WORK REQUEST | According to the article on gym contracts, in which month and year did the OFT close its investigation into Virgin Active?

PROVIDED TEXT |
Contracts at Bannatyne Fitness, David Lloyd Leisure and Fitness First deemed ‘unfair’ by OFT

Three of Britain’s biggest gym chains have had to change their contracts to make it easier for people to cancel, after the Office of Fair Trading ruled their terms and practices were unfair.

Bannatyne Fitness, David Lloyd Leisure and Fitness First have all been forced to change their contracts after they were found to be making it difficult or impossible for people who were injured or made redundant to exit their gym agreements early.

Members of the gym groups are now able to cancel their contracts early should their circumstances change in a way that makes attendance at the gym difficult or unaffordable.

The gym groups have also had to reduce the notice period needed to cancel contracts that are longer than one year, and will no longer be able to describe membership as being of a fixed duration if the contract automatically continues on a rolling basis after the initial membership period has expired.

Bannatyne’s was also singled out for chasing gym-goers with “misleading” debt collection letters that sometimes threatened recipients with what appeared to be official-looking court documents, or making other unsubstantiated claims about action that had been taken. It will now stop sending these letters and is reviewing its other debt collection letters.

“Millions of people are members of gyms, and a membership contract can easily be a financial commitment of more than £500 per annum,” said Cavendish Elithorn, senior director of the OFT’s goods and consumer group. “We were concerned that contracts could unfairly lock people in if their circumstances changed, forcing them to continue paying even if they had lost their job.

“We welcome these changes from Bannatyne’s, David Lloyd and Fitness First. As well as making contract terms clearer, the revised contracts also grant members, and prospective members, more flexibility.”

The action taken against the three gym chains is part of an ongoing investigation the OFT started in January 2012, and stems from a court case involving Ashbourne Management Services, which draws up agreements and collects payments for gyms.

The judge in that case concluded a contract was unfair if it ran for longer than 12 months and did not allow the consumer to cancel with 30 days’ notice and a moderate penalty. The OFT is looking at gym contracts in light of this ruling. It confirmed it is continuing its investigation into some other companies, believed to include LA Fitness, and will provide an update in the next few weeks.

In January 2012, LA Fitness caused a storm of protest after an article in the Guardian told the story of Hannah, a reader from Billericay in Essex, who was seven months pregnant and wrote to the paper after her husband lost his job, leaving the couple living on benefits.

Hannah and her husband, who were about to move 12 miles away from their nearest gym, had been LA Fitness members for seven years and asked the gym chain to reconsider their two-year contract. But the gym insisted the couple pay the remaining 15 months, a total of £780. A protest by thousands on Twitter helped persuade the company to back down, and raised further questions about the fairness of long-term gym contracts.

Some gym chains made changes to their contracts once the OFT investigation started. The watchdog closed its investigation into Virgin Active in April 2012 after the company relaxed some of its terms.

SOURCE DATA |
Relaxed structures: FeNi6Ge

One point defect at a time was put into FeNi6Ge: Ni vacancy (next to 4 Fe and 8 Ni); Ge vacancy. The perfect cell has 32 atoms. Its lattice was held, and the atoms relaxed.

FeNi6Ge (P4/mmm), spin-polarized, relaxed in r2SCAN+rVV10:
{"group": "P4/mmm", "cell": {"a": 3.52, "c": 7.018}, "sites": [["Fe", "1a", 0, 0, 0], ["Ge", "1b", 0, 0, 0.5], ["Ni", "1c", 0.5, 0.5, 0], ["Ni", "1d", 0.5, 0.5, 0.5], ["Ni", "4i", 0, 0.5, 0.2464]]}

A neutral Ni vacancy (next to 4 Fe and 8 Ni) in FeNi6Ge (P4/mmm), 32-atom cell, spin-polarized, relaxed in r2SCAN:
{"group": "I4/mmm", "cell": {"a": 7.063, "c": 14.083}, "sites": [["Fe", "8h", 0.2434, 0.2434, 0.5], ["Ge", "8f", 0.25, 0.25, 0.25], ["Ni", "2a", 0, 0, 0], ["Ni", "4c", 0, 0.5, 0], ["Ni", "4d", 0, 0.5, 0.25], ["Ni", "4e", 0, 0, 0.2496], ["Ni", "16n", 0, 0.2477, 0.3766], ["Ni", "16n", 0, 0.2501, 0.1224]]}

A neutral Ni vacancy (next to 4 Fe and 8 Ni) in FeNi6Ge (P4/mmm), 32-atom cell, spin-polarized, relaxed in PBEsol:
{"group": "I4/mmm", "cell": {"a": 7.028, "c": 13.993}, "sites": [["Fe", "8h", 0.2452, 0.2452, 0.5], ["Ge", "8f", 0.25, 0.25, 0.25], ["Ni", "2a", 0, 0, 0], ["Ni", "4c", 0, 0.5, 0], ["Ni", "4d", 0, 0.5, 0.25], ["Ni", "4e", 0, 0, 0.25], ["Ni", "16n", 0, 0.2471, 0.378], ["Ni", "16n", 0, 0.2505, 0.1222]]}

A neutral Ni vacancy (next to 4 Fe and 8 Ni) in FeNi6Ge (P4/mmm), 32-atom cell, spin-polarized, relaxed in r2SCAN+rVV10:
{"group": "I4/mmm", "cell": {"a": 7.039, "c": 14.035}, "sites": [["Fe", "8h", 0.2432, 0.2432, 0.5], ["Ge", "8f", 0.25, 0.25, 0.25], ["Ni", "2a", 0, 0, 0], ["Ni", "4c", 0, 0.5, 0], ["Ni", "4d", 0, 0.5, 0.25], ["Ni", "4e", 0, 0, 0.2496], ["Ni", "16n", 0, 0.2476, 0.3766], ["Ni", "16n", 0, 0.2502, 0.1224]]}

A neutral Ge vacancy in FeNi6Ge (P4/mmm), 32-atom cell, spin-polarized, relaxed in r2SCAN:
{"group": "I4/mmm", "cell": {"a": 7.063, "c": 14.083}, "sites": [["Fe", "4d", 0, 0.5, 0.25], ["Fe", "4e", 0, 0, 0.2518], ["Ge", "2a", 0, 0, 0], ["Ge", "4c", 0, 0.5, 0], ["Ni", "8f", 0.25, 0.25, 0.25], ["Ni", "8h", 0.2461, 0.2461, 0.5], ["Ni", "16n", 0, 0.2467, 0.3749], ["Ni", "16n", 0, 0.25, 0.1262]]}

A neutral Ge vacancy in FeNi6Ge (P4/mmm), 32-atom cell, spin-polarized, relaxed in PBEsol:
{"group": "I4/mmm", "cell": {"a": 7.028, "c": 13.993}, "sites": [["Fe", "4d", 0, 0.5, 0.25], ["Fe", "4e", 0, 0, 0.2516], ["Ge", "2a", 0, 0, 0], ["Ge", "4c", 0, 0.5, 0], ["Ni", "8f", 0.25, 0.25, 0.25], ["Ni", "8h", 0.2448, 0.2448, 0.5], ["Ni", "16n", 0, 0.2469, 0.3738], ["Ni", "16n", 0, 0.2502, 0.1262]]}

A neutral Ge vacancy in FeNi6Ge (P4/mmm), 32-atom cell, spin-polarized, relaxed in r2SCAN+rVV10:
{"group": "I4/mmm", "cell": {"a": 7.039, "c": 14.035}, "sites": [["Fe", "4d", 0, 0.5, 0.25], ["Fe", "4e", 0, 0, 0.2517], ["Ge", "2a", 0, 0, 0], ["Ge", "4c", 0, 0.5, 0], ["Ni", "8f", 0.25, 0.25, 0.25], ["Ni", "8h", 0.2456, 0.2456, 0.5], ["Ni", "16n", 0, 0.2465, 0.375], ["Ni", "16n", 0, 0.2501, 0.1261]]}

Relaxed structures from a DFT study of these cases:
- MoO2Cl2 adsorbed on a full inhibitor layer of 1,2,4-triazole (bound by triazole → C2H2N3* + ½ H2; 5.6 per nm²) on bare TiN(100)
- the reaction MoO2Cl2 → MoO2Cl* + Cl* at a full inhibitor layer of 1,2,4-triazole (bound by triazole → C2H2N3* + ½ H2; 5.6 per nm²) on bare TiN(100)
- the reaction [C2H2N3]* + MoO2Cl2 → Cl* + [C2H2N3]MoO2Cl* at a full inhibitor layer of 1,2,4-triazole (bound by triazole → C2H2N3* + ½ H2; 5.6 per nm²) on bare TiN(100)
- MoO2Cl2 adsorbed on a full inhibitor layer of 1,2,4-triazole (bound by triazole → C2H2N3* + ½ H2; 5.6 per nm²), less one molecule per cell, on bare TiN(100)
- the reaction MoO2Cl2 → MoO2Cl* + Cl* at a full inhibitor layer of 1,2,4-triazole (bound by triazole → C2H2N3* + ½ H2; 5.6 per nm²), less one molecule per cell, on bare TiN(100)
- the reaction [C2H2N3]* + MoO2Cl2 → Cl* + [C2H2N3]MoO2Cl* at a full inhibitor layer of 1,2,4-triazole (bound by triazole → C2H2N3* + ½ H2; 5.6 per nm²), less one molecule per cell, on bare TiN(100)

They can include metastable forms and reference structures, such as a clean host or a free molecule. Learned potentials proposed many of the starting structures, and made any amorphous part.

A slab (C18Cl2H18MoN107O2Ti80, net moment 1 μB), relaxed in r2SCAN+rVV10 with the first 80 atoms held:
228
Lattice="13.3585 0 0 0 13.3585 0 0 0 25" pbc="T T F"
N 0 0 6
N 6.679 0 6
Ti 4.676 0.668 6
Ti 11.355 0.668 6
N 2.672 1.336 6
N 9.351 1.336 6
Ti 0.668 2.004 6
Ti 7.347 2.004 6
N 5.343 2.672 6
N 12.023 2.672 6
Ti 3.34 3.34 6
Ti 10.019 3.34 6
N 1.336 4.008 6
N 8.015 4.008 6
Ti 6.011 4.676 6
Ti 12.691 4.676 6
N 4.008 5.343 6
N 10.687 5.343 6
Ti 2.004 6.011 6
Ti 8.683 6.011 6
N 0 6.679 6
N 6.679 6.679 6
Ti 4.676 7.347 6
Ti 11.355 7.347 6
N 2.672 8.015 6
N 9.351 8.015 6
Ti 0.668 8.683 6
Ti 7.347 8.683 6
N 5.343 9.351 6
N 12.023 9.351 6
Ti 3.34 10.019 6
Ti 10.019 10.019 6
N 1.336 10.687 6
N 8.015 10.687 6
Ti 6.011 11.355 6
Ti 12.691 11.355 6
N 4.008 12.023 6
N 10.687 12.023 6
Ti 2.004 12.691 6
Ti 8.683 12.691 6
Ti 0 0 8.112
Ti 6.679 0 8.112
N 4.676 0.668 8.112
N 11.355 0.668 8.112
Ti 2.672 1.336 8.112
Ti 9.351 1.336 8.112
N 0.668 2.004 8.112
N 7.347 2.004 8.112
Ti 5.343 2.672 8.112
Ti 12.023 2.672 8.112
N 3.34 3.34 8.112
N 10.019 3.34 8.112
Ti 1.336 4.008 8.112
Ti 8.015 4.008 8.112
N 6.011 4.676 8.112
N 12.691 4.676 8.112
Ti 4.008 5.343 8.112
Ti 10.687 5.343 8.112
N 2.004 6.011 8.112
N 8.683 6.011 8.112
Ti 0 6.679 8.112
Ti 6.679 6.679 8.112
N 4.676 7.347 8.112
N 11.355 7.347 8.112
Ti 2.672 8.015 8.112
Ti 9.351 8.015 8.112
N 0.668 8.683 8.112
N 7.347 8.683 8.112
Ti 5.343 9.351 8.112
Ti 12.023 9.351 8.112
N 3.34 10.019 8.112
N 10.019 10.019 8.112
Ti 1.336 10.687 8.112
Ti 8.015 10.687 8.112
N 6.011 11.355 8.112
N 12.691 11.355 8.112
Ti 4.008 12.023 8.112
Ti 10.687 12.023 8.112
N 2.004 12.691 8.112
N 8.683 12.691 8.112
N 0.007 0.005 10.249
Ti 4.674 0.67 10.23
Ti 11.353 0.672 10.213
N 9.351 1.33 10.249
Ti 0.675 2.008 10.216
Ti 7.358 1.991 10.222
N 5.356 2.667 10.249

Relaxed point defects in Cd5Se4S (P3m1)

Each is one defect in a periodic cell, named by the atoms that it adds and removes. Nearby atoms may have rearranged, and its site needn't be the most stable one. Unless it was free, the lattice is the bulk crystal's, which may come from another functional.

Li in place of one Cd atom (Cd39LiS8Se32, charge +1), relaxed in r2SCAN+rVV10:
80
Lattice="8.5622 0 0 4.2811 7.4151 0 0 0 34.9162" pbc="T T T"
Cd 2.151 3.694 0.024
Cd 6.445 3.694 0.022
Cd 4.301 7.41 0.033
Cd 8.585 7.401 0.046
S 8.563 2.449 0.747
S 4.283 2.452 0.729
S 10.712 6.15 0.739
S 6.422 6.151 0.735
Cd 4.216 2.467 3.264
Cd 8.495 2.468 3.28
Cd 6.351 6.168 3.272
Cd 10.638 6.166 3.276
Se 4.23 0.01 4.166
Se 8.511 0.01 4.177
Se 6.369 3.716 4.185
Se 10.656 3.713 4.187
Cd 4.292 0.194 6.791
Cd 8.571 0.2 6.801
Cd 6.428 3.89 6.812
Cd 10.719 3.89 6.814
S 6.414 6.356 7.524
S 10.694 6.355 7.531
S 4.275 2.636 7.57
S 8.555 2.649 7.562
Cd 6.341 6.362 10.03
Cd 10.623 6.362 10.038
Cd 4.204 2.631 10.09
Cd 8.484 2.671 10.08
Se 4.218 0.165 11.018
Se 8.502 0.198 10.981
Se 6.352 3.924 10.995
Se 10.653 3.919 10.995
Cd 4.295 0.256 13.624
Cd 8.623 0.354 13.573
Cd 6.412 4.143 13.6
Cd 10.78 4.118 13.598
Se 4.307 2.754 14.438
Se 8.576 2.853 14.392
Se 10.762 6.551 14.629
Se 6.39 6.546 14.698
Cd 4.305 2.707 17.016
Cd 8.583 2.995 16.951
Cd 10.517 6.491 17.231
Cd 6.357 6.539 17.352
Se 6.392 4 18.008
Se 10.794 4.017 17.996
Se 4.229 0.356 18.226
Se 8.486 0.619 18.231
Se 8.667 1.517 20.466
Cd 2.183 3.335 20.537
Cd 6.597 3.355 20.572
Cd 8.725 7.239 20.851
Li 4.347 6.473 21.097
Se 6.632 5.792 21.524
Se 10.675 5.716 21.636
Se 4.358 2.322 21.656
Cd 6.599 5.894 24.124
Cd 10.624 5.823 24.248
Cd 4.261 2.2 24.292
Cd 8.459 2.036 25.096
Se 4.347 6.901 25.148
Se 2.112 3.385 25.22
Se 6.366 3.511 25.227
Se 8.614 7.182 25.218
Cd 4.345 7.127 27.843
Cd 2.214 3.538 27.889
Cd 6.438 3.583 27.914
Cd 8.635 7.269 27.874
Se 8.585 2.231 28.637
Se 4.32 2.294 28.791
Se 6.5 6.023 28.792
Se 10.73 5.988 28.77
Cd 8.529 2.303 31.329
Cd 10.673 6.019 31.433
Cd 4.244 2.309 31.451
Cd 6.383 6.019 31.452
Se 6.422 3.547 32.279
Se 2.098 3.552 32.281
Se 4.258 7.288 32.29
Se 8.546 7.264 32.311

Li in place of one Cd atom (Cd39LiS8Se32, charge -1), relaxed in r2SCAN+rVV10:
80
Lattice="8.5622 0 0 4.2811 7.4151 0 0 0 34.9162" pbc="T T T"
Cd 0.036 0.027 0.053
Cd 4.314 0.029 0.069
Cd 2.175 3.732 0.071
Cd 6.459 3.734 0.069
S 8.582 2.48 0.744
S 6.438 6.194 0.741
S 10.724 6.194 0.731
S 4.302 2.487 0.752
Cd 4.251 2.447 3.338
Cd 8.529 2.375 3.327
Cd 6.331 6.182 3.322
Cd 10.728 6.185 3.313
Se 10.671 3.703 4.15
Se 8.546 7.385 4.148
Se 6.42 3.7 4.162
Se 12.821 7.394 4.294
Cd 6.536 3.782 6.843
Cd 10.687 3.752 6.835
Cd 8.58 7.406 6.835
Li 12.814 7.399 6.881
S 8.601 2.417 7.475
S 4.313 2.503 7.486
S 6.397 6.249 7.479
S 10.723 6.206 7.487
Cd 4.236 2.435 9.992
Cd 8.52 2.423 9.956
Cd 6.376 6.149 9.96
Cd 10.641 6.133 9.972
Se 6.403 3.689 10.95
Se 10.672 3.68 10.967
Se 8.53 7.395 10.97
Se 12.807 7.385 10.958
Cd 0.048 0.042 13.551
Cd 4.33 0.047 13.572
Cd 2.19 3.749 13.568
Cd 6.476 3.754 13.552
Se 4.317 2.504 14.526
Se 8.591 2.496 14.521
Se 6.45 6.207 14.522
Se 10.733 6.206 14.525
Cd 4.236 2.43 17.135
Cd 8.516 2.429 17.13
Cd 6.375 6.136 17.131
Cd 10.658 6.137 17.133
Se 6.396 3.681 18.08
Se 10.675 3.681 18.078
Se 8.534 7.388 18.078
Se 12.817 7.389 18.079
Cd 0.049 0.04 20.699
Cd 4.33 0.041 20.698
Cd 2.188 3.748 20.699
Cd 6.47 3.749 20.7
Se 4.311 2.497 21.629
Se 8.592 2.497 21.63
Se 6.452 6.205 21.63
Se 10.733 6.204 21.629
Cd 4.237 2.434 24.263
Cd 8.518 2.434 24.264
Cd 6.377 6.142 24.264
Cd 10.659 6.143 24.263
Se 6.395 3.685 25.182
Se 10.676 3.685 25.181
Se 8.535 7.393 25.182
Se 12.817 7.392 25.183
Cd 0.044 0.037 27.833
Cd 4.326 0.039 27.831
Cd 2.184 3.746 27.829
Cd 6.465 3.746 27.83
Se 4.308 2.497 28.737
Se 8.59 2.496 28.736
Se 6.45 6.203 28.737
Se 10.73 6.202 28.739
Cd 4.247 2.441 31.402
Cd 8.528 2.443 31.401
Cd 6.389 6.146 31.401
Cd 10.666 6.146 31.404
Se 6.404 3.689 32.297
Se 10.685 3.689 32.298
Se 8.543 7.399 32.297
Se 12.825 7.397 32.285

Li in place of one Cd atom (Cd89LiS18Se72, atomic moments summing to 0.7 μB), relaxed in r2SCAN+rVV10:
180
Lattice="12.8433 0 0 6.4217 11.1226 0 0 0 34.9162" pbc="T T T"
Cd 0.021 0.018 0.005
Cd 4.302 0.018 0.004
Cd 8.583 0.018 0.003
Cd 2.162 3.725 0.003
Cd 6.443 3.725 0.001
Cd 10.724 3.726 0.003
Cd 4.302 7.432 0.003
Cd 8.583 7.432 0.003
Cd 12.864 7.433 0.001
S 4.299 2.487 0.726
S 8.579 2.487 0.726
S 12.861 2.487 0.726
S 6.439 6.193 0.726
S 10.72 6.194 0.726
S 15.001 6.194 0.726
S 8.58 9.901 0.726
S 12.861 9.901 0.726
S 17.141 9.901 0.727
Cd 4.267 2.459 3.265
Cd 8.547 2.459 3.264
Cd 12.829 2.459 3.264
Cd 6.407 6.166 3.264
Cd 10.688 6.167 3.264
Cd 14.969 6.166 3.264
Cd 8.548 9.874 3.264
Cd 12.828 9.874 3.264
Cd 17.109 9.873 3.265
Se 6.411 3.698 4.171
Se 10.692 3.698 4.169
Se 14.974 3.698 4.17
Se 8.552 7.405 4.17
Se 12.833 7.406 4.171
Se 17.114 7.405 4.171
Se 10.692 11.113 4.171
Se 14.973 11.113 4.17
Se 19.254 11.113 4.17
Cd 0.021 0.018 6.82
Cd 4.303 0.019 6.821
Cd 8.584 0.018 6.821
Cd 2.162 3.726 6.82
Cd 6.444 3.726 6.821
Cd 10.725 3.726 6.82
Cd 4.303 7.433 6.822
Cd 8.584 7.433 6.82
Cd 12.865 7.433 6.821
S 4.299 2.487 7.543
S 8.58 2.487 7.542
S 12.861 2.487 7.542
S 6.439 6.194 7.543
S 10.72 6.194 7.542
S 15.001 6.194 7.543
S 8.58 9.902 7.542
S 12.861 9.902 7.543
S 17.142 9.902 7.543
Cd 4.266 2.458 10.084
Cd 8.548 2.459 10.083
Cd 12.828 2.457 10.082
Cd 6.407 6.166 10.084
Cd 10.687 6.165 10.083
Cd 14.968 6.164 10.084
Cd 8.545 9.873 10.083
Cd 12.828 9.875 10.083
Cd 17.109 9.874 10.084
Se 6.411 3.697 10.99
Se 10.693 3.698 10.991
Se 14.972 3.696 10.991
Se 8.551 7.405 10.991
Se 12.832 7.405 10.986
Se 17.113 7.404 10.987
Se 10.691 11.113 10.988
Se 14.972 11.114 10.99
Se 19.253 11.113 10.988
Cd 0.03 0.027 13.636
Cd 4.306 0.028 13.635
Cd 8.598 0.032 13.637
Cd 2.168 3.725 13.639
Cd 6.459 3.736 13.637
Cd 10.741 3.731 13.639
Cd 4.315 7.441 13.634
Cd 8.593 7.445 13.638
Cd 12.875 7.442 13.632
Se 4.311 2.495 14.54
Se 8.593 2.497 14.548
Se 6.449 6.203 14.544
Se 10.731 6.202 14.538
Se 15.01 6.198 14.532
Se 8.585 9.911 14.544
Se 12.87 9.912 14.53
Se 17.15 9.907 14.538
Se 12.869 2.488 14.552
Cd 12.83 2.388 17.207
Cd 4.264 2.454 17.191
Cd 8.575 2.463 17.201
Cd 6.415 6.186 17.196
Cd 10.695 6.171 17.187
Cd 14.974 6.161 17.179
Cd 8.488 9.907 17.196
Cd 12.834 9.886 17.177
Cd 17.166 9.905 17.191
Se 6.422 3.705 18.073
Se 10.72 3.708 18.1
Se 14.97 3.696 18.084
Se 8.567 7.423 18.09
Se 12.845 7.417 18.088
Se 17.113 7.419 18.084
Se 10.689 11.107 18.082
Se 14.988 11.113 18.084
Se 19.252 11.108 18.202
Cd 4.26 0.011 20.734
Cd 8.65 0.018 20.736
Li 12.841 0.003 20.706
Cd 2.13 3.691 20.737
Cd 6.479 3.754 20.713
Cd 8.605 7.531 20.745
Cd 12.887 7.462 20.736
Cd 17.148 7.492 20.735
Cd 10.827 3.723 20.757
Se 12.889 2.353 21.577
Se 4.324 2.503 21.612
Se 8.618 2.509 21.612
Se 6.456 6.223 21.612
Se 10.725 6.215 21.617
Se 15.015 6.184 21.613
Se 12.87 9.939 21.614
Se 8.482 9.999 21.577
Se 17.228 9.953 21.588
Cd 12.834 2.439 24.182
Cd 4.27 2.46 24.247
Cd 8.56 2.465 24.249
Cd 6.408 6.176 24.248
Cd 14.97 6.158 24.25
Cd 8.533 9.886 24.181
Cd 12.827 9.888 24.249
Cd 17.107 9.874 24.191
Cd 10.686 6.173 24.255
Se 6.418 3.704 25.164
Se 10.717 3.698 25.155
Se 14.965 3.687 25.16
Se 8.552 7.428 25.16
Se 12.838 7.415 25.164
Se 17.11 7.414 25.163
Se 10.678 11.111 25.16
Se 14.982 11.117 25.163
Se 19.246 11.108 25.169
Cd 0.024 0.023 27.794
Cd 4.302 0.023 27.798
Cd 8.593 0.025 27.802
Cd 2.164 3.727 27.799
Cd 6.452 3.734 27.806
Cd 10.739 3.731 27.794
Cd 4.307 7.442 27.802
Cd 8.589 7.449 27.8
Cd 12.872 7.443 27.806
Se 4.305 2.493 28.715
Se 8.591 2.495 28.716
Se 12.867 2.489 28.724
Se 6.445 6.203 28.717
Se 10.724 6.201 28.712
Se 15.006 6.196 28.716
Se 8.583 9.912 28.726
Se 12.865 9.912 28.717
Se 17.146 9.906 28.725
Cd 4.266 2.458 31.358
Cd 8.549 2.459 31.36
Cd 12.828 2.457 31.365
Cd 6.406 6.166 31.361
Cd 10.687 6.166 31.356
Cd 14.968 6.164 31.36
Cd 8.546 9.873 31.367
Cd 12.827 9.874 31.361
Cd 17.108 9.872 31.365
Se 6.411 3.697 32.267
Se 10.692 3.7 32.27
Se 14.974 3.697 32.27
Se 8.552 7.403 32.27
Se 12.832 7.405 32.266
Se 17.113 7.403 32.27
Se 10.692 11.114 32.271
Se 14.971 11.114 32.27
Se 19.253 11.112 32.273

RESPONSE TO THE TASK | April 2012